Here we outline various points for employers to consider if they are sadly forced to review requirements for personnel.
What are the options for reducing payroll costs?
In the short term it may benefit both the employer and employee to consider
temporary measures to reduce outlay. Examples of such measures include temporary reduction in the salaries of individual employees or topping/reducing any bonuses which are paid in addition to basic salary.
Alternatively employers could consider laying off staff for a short period allowing the employer to improve cash flow in the immediate future and avoid incurring the costs of dismissing and rehiring.
In the long term employers may be forced permanently to reduce payroll
obligations by making employees redundant.
What does the Law say?
In reality the options for an employer may be limited by both the employees’
terms and conditions of employment and general protection by law.
By law no deduction from a worker’s wage can be made unless either it is permitted by statue or a provision in the contract or the worker has given his prior written consent to the deduction.
Whilst it may seem unlikely that an employee would voluntarily agree to consent to such a measure, if the alternative is termination of the employment there may be room for the employee to negotiate, especially given the fact that, sadly, the likelihood of finding suitable alternative employment within the cycle industry, or locality, may be limited.

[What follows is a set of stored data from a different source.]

Crystal & Space group & Case & Functional & Remark & Electron effective mass m* [m0] \\
\hline
tetragonal HgAl2S4 & #82 & same cell size and shape as HgGa2S4 & SCAN & - & 0.28 \\
InSbSeTe2 & - & two-dimensional structure & revPBE & - & 0.33 \\
Ta2O5 & Pmm2 & - & DFT (PBE) & - & 0.57 \\
orthorhombic Na2PtO2 & #71 & -1.2% biaxial strain parallel to (001) & DFT (LDA) & - & 0.83 \\
orthorhombic Rb5LiS6 & #38 & - & DFT (PBE) & - & 0.77 \\
tetragonal Sr2TiSnO6 & #87 & -4.5% (100) biaxial strain, out-of-plane dimension fixed & DFT (PBEsol) & doubtful & 0.94 \\
rhombohedral ordered Sn0.2Si0.8C & #160 & [11-20] axis strained uniaxially by -1.5% & DFT (PBEsol) & - & 0.38 \\
La3Al3N2O6 & Cm & +3% uniaxial strain along [010], other dimensions held & DFT (PBEsol) & - & 0.45 \\
monoclinic ScInSi2O7 & #5 & -1% biaxial strain parallel to (010) & DFT (PBE) & - & 0.55 \\
tetragonal ordered K0.5NaLi0.5O & #107 & - & DFT (PBEsol) & - & 0.37 \\
KAlF4 & I-4m2 & - & revPBE & - & 0.62 \\
orthorhombic ordered GaP0.75As0.25 & #38 & at a pressure of 6 GPa & DFT (r2SCAN) & - & 0.34 \\
Hf2ZrS6 & P-3m1 & +4.5% shear strain between [11-20] and [1-100] & PBE+D3(BJ) & - & 0.52 \\
Sn2OF2 & C2/m & - & r2SCAN+rVV10 & - & 0.78 \\
monoclinic ordered In0.5GaAl0.5O3 & #8 & - & DFT (PBEsol) & - & 0.24 \\
orthorhombic indium orthoniobate (InNbO4) & #65 & +1% biaxial strain parallel to (001) & DFT (LDA) & - & 0.60 \\
SnZnO2 & Pm & - & DFT (PBE) & - & 0.44 \\
monoclinic ordered ZnGe0.5Si0.5N2 & #4 & [001]–[010] shear strain: +4.5% & DFT (PBEsol) & - & 0.26 \\
LaTaO4 & Cmc21 & - & DFT (r2SCAN) & - & 1.51 \\
Ga5Al3Te8 & P3m1 & - & PBE+D3(BJ) & - & 0.30 \\
Ba3Sc2S6 & I4/mmm & - & DFT (PBE) & - & 1.00 \\
α-Bi2SeO5 & Aem2 & - & r2SCAN+D3(BJ) & doubtful & 0.75 \\
PbGeO2 & P4/nmm & - & DFT (LDA) & - & 0.34 \\
CaSnTi2O6 & Amm2 & - & DFT (r2SCAN) & doubtful & 1.41 \\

Simulation summary

compound, space group, case, functional, remark, defect formation energy [eV]
Pb3ZrTi2O9, Cmm2, "neutral Zr-on-Ti antisite, 30-atom cell, from the pure elements", DFT (LDA), doubtful: it includes the strain energy of another functional's geometry, -0.91
baddeleyite-type hafnia, -, "neutral oxygen vacancy (VO) (3-fold site), hafnium-rich, 24 atoms/cell", r²SCAN+D3(BJ), doubtful: it includes the strain energy of another functional's geometry, 1.20
Li2LuIn, Fm-3m, "neutral Lu vacancy, 32-atom cell, from the pure elements", optB88-vdW, -, 0.21
titanium tungsten carbide Ti3WC2, Ima2, "neutral antisite titanium on the tungsten sublattice (TiW), 24-atom supercell, elemental reference states", r²SCAN+SOC, doubtful: it includes the strain energy of another functional's geometry, -1.05
Sn4S7Se, Pm, "neutral Sn vacancy (site 3 of 4), 24-atom cell, from the pure elements", PBE+D3(BJ), -, 4.21
In3 N1 P1 Sb1, P3m1, "neutral antisite phosphorus on the antimony sublattice (PSb), 24-atom supercell, elemental reference states", SCAN, doubtful: it includes the strain energy of another functional's geometry, -0.71
ordered WS0.25Se1.75, P3m1, "neutral selenium vacancy (VSe) (site 4 of 7), 36-atom supercell, elemental reference states", optB88-vdW, doubtful: it includes the strain energy of another functional's geometry, 2.63
3C-silicon carbide, -, "neutral lithium interstitial (Li(i)), silicon-rich, 32 atoms/cell", DFT-PBE, doubtful: it includes the strain energy of another functional's geometry, 2.38
ordered InP0.5Sb0.5, P-4m2, "neutral phosphorus vacancy (VP), 32-atom supercell, elemental reference states", PBE+D3(BJ), doubtful: it includes the strain energy of another functional's geometry, 1.81
copper tantalum oxide CuTaO3, Cmcm, "neutral oxygen vacancy (VO) (3-fold site), 30-atom supercell, elemental reference states", MACE-MPA-0 (machine-learned potential), -, 4.21
Al1 As6 Ga6 Sb1, P1, "neutral gallium vacancy (VGa) (site 2 of 6), 28-atom supercell, elemental reference states", DFT-PBE, doubtful: it includes the strain energy of another functional's geometry, 2.83
hafnium nitride, P6_3/mmc, "neutral nitrogen vacancy (VN), hafnium-rich, 36 atoms/cell", SevenNet-0 (machine-learned potential), -, -0.21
Computed values

Ru₂PtCu₂Al₃ (Cmm2) was studied in r²SCAN, where its ΔH_f equals -0.4 eV/atom.
TiMo2TaSi4 (Pmm2) (-3% uniaxial strain along [010]) was studied in MS1, where its atomic volume equals 15 Å³/atom.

- Co2MnMg [R-3m]: DFT-HSE06 (remark: doubtful) E_f 0.0 eV per atom
- GaAl2Cr6B6 [C2/m]: SevenNet-0 (machine-learned potential) E_f -0.5 eV per atom
- In3CuRh [I4mm]: PET-OMat-S (machine-learned potential) E_f -0.1 eV per atom
- Cd6Zn2Se5Te3 [P3m1]: GAM E_f -0.4 eV per atom
- CuNbS3 [P21/m]: DFT (LDA) (remark: doubtful: it includes the strain energy of another functional's geometry) E_f -0.8 eV per atom
- C2H10N2OS3W [P2_1/c]: DFT (LDA) (remark: doubtful: it includes the strain energy of another functional's geometry) E_f -0.6 eV per atom
- Dy3Ag3Si2Ge [P-62m]: MACE-MPA-0 (machine-learned potential) E_f -0.6 eV per atom
- Ni3Ru2CoSi6 [P4mm]: vdW-DF2 E_f -0.1 eV per atom
- Ta2CuCo3Ni2 [Cmmm]: DFT-r2SCAN E_f -0.1 eV per atom
- Hf4Si2CN [P-3m1]: revTPSS E_f -1.1 eV per atom
- PdCuCo10 [P-6m2]: optB88-vdW (remark: doubtful: it includes the strain energy of another functional's geometry) E_f 0.1 eV per atom
- RuNaS2 [P-3m1]: RPA@r2SCAN E_f -0.8 eV per atom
1. Na2HPO3·5H2O (space group Pmn21): r²SCAN+rVV10 and r²SCAN elastic constant (C11) 55.3 GPa, elastic constant (C12) 26.2 GPa, elastic constant (C13) 18.8 GPa, elastic constant (C22) 63.8 GPa, elastic constant (C23) 27.8 GPa, elastic constant (C33) 42.0 GPa
2. CrMgO₁₂P₃Ti (space group R3c): r²SCAN+U and HSE06 largest shear thickness coupling k2 0.4 %, largest clamped film e31f 0.12 C/m², largest harvesting figure 0.18 GPa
Simulation summary

We ran GGA-PBEsol on the (11-20) surface of hexagonal CoGeMn (space group P6₃/mmc, hexagonal) (t_film = 4.0 Å) and found that its total magnetic moment per atom is 1.37 μ_B/atom. We ran r2SCAN meta-GGA on the (110) surface of cubic Fe₃Sn (space group Fm-3m, cubic) (t_film = 4.2 Å) and found that its total magnetic moment per atom is 2.08 μ_B/atom.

DFT results

Q: What does r2SCAN-D4/SMD//B3LYP-D4 give for the aqueous cleavage of the Ge-Ge bond of Ge(GeH3)2(OH)-GeH3 (a cluster model of germanium) by F⁻ (3 further explicit waters, etchant at 1 mol/L, direct path with no adduct) (remark: this method missed its lab check; the change with temperature is unreliable; ωB97M-V's barriers for Ge and SiGe are far above those from measured etch rates)?
A: The log10(k_Eyring/s⁻¹) per bond at 80 °C with 1 mol/L etchant is -5.7.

Computed values

[revPBE] rhombohedral B₄C: ΔE_f = -0.03 eV/atom [lab value: formation enthalpy -71.1 kJ/mol (298.15 K)]
[BEEF-vdW] A15 Mo3Al in Pm-3n: ΔE_f = -0.24 eV/atom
Computed values

We ran PBE on Pb2ZrSnO6 (R3m) (-2.25% uniaxial strain along [0001], other dimensions held) and found that its σ_uniaxial (tensile > 0) is -4.397 GPa.

When beta-Sn₃N₄ (P6₃/m, no. 176) (under uniaxial strain of -4.5% in the [0001] direction) is calculated with PBEsol, the σ_uniaxial (tensile > 0) is -10.88 GPa.

We ran rev-vdW-DF2 on GeGa₄Te₇ (P-3m1, no. 164) (under uniaxial strain of -2% in the [1-100] direction) and found that its σ_uniaxial (tensile > 0) is -0.646 GPa.

We ran PBEsol on Co₅Cu (P-62m, no. 189) (uniaxial ε_[1-100] = +3.6%, ε⊥ = 0) (remark: doubtful) and found that its σ_uniaxial (tensile > 0) is 11.56 GPa.

We ran PBE on stannite Cu₂MnSnS₄ (I-42m, no. 121) (under uniaxial strain of +0.75% in the [100] direction) (remark: doubtful) and found that its σ_uniaxial (tensile > 0) is 0.390 GPa.

We ran r²SCAN on ordered W₀.₇₅Mo₀.₂₅O₃ (I4mm, no. 107) (uniaxial ε_[110] = -2.4%, ε⊥ = 0) and found that its σ_uniaxial (tensile > 0) is -8.458 GPa.

When Co₄AgCu₃ (I4/mmm, no. 139) (under uniaxial strain of +2.4% in the [001] direction) is calculated with PBE (remark: doubtful), the σ_uniaxial (tensile > 0) is 3.056 GPa.

When Ge₂BiGaTe₅ (P3m1, no. 156) (under uniaxial strain of +2% in the [1-100] direction) is calculated with rev-vdW-DF2, the σ_uniaxial (tensile > 0) is 0.476 GPa.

DFT results

1. B2Pa in P6/mmm, (10-10)-oriented surface: PBE vacuum work function 2.72 eV
2. Mg2N2Th in P-3m1, (10-10)-oriented surface: r2SCAN vacuum work function 3.67 eV
3. LaMg2Si2 in P4/mmm, (111)-oriented surface: r2SCAN vacuum work function 3.80 eV
4. Au2BaLa in Fm-3m, (211)-oriented surface: PBE vacuum work function 2.69 eV
5. Ga3Ni2 in P-3m1, (0001)-oriented surface, non-spin-polarized: r2SCAN vacuum work function 4.63 eV
6. Zr2Al5Sn in P4/mmm, (101) surface: r2SCAN vacuum work function 4.31 eV
7. Al4CaNi2Si3 in P-3m1, (01-12)-oriented surface, non-spin-polarized: r2SCAN vacuum work function 3.80 eV
8. PbPdSr in Pnma, (100)-oriented surface: r2SCAN vacuum work function 2.50 eV
9. ZrHg in P4/mmm, (101) surface: PBE vacuum work function 4.19 eV
10. Ga2Ir3Sn2 in I4/mmm, (001)-oriented surface: r2SCAN vacuum work function 4.84 eV
11. GaPPd5 in P4/mmm, (112)-oriented surface: r2SCAN vacuum work function 4.81 eV
12. hcp hafnium, (11-20)-oriented surface: r2SCAN vacuum work function 3.11 eV; vs experiment: Hf (P63/mmc): work function 3.9 eV (commercially pure, 0.2-3% Zr)
13. Ta2NbBi in P4/nmm, (001) surface: r²SCAN+rVV10 vacuum work function 4.11 eV
14. KPt in P63/mmc, (10-10)-oriented surface: PBE vacuum work function 2.01 eV
15. Er3Pt4 in R-3, (11-20)-oriented surface: r2SCAN vacuum work function 4.06 eV
16. Hf3P2 in Pnma, (011)-oriented surface: r2SCAN vacuum work function 3.64 eV
17. Cu4K3Se4 in P2/m, (101)-oriented surface: PBE vacuum work function 3.81 eV
18. La2Tl in I4/mmm, (101)-oriented surface: PBE vacuum work function 2.57 eV
19. Ru4Sc5Sr in P4/nmm, (001)-oriented surface: r2SCAN vacuum work function 2.48 eV
20. full-Heusler GaNi2Zr, (110)-oriented surface, non-spin-polarized: r2SCAN vacuum work function 3.86 eV
21. gamma′-trinickel aluminide in Pm-3m, (111)-oriented surface: PBE vacuum work function 4.80 eV
22. AlAu2Zr in Fm-3m, (211)-oriented surface: r2SCAN vacuum work function 4.07 eV
23. ThZn2 in P6/mmm, (10-11) surface: PBE vacuum work function 3.45 eV
24. CuNi5Si2 in P4/mmm, (112)-oriented surface, non-spin-polarized: PBE vacuum work function 5.00 eV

DFT results

orthorhombic CsTi3VO9 (cesium titanium vanadium oxide) (Pmn21); PBE+U; maximum site-projected spin moment: 0.000 Bohr magnetons
hexagonal intermetallic NiAg (P-6m2); PBEsol; calculated Eg: 0.00 eV
monoclinic HfPtS2Se2 (P2/m), applied [001]–[010] shear of +1.12%; PBE+D3(BJ); strain energy Es: 0.256 meV per atom; stress in shear: 0.379 GPa
rhombohedral intermetallic AuIn2 (R3m), under uniaxial strain of +0.75% in the [0001] direction; PBE; average lateral strain: -0.437 %
rhombohedral Hf2Zr2C3N (R-3m), (0001) in-plane biaxial strain of +0.5%; PET-OMat-S (machine-learned potential); strain energy Es: 0.986 meV per atom; average in-plane normal stress (+ tensile, − compressive): 2.467 GPa
trigonal InGaNSb (P3m1), (0001) in-plane biaxial strain of +2%; PBE (remark: doubtful); Fermi velocity averaged over the Fermi surface: 4.196 10⁵ m/s; strain energy Es: 6.931 meV per atom
HgFeAl4Se8 (F-43m); HSE06; maximum site-projected spin moment: 3.526 Bohr magnetons
trigonal Ga3P2As (P3m1), applied [1-100]–[0001] shear of +3.6%; PW91; calculated Eg: 1.09 eV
We ran DFT-r2SCAN on Zn3AgSr4 (space group Pmm2, no. 25) and found that its unscreened plasma energy of free electrons is 3.76 eV, its least unscreened plasma energy over polarisations is 2.57 eV, its lowest plasmon is 9.25 eV, its plasmonic quality −ε1/ε2 at 633 nm is 1.2, its sunlight absorbed by an opaque piece is 30 % and its daylight through a 10 nm film is 50 %. We ran DFT-r2SCAN on Co5Ga4Ge (space group P4/mmm) and found that its unscreened plasma energy of free electrons is 4.35 eV, its least unscreened plasma energy over polarisations is 2.84 eV, its sunlight absorbed by an opaque piece is 47 %, its daylight through a 10 nm film is 29 % and its mean interband ε2 from 800 to 2500 nm is 24. We ran r²SCAN+rVV10 on beta-gallium dibromide and found that its electrons per atom (filled shells, Ga 4s) is 1.5, its band centre from the valence band top (filled shells, Ga 4s) is -3.88 eV, its electrons per atom (filled shells, Ga 4p) is 1.2, its electrons per atom (filled shells, Br 4p) is 5.3 and its band centre from the valence band top (filled shells, Br 4p) is -1.95 eV. When La4GeTe3 (space group I4/mmm, no. 139) is calculated with r²SCAN+rVV10, the permittivity at 633 nm (ε1) is 4.7 and the permittivity at 633 nm (ε2) is 7.3. When RhNi2Fe3 (space group Cmmm, no. 65) is calculated with DFT-r2SCAN, the formation energy is -0.09 eV per atom. We ran DFT-r2SCAN on SnZn2Rh4V (space group P4/mmm, no. 123) and found that its nearest neighbours (Rh–Zn) is 2.62 Å, its nearest neighbours (V–Rh) is 2.62 Å and its nearest neighbours (Rh–Sn) is 2.67 Å. When Au2AgCa4 (space group Cm, no. 8) is calculated with DFT-r2SCAN, the resistivity times mean free path along worst axis is 30.9 ×10⁻¹⁶ Ω m². When Ga7Pd3 (space group Im-3m, no. 229) is calculated with DFT-r2SCAN, the volume is 16.9 Å³ per atom. We ran r²SCAN+rVV10 shifted to the HSE06 gap on Rb3ScS3 (space group C2/m) and found that its refractive index at long wavelengths is 1.86, its electronic permittivity is 3.46, its refractive index at 589 nm is 1.93, its birefringence at long wavelengths is 0.075, its birefringence at 589 nm is 0.088 and its Abbe number is 18. We ran DFT-r2SCAN on PtLiNaO3 (space group P2_1/m, no. 11) and found that its nearest neighbours (Li–O) is 1.95 Å, its nearest neighbours (Pt–O) is 1.99 Å and its nearest neighbours (Na–O) is 2.28 Å. We ran r²SCAN+U on MnP4O12 (space group P2_1/c, no. 14) and found that its calculated band gap is 1.55 eV. When Pu5NaCl12 (space group C2/m, no. 12) is calculated with DFT-HSE06, the calculated gap of one spin is 6.35 eV.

Removal of Bonuses/performance payments.
Any benefit which is contractual cannot be removed without being a breach of contract. Even a non contractual bonus received on a regular basis, however, may constitute “wages” so needing the employee’s consent to any non payment or reduction. As above, obtaining the employee’s consent may be possible if the only other alternative is termination of the contract.
Lay off/Short time.
Employees can only be laid off or put on short time where there is an appropriate clause in the contract, or if there is a clearly established practice which allows for such a measure. The term lay off is used where the employee is employed under a contract for work in return for pay but the employer does not offer work and there is, therefore,
no entitlement to pay. An employee is considered to be on short time if during that week he receives less than half a week’s pay.
The law does not allow the employee to be laid off or placed on short time indefinitely without his or her consent. The employee has the right to give notice in writing to his employer of his intention to claim a redundancy payment if the lay off or short time lasts for a continuous period of four or more weeks; or six weeks’ out of thirteen weeks, where not more than three weeks are consecutive.
An employer can issue a counter-notice to the employee’s notice of intention to claim redundancy where it is reasonable to expect that the requirement for the employee to be laid off or put on short time is likely to come to an end within the next four weeks. As with the reduction of wages or the removal of bonuses, if the employment contract does not allow for lay off or short time working it is still open for the employer and employee to come to an agreement, especially where there is a willingness on the side of both parties to avoid redundancy.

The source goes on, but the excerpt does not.